[omniORB] Issues with persistent objects
Duncan Grisby
duncan at grisby.org
Thu Feb 10 17:31:01 GMT 2011
On Mon, 2011-02-07 at 10:26 +0100, Martin B. wrote:
> > That is intentional. What happens is that the client does not notice
> > that the connection has broken until after it has sent its request. You
> > snipped the bit of the omniORB log that shows the exception details but
> > you'll see that it has a completion status of COMPLETION_MAYBE. i.e. the
> > (...)
[...]
> WHY does the client not notice that the connection is broken?
>
> From what I understand, shouldn't the server properly close it's TCP
> connection to the client when it's shutting down.
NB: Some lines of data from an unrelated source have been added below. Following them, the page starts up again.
{"compound": "tetragonal Ta2Ni9Se (tantalum nickel selenide)", "space_group": "#123", "method": "ML-r²SCAN", "imaginary part of the interband dielectric function at 0.5 eV": 30.2}
{"compound": "hexagonal SrPdAs (strontium palladium arsenide)", "space_group": "#187", "method": "ML-r²SCAN", "imaginary part of the interband dielectric function at 0.5 eV": 3.11}
{"compound": "tetragonal BC4La3Sc21Si7", "space_group": "#123", "method": "ML-r²SCAN", "imaginary part of the interband dielectric function at 0.5 eV": 35.3}
{"compound": "CuTiIr2Ga", "space_group": "I-4m2", "method": "ML-r²SCAN", "imaginary part of the interband dielectric function at 0.5 eV": 34.4}
{"compound": "Hf2MgAlZn12", "space_group": "P42mc", "method": "ML-r²SCAN", "imaginary part of the interband dielectric function at 0.5 eV": 69}
{"compound": "AcIrGa", "space_group": "P63/mmc", "method": "ML-r²SCAN", "imaginary part of the interband dielectric function at 0.5 eV": 56}
{"compound": "Ba2HfZrAs4", "space_group": "P2/m", "method": "ML-r²SCAN", "imaginary part of the interband dielectric function at 0.5 eV": 3.09}
{"compound": "tetragonal Nb-V-Ni-Ru compound Nb5V5Ni2Ru8", "space_group": "#123", "method": "ML-r²SCAN", "imaginary part of the interband dielectric function at 0.5 eV": 97}
{"compound": "rhombohedral Sr-Mn-Ga-Pd compound Sr6Mn4Ga3Pd2", "space_group": "#166", "method": "ML-r²SCAN", "imaginary part of the interband dielectric function at 0.5 eV": 50}
{"compound": "rhombohedral Y-Pd-Au compound Y3Pd7Au2", "space_group": "#166", "method": "ML-r²SCAN", "imaginary part of the interband dielectric function at 0.5 eV": 80}
{"compound": "monoclinic Gd-Lu-Hf-Co compound Gd2LuHf3Co12", "space_group": "#11", "method": "ML-r²SCAN", "imaginary part of the interband dielectric function at 0.5 eV": 76}
{"compound": "orthorhombic Mg-In-Ag-Au compound Mg16In12Ag3Au", "space_group": "#47", "method": "ML-r²SCAN", "imaginary part of the interband dielectric function at 0.5 eV": 148}
{"compound": "orthorhombic Sc2PtP (scandium platinum phosphide)", "space_group": "#38", "method": "ML-r²SCAN", "imaginary part of the interband dielectric function at 0.5 eV": 15.3}
{"compound": "TiY8", "space_group": "I4/mmm", "method": "ML-r²SCAN", "imaginary part of the interband dielectric function at 0.5 eV": 60}
{"compound": "tetragonal Ta5Co4Ge4 (tantalum cobalt germanide)", "space_group": "#87", "method": "ML-r²SCAN", "imaginary part of the interband dielectric function at 0.5 eV": 64}
{"compound": "cubic AlRhSeZn", "space_group": "#216", "method": "ML-r²SCAN", "imaginary part of the interband dielectric function at 0.5 eV": 22.2}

Shouldn't the client
> notice this disconnect?
The way TCP sockets work means that the client doesn't learn about the
disconnect until too late.
The sequence of steps a client uses to do a call is:
1. find an existing connection to the server, or open a new one
2. perform one or more send() calls to send the request
3. block in recv() waiting for a reply
4. potentially perform more recv() calls to receive all the data
If the server has closed the connection, it is common for the OS to
report success for the send() calls. It is generally only if a large
amount of data must be sent that send() returns an error.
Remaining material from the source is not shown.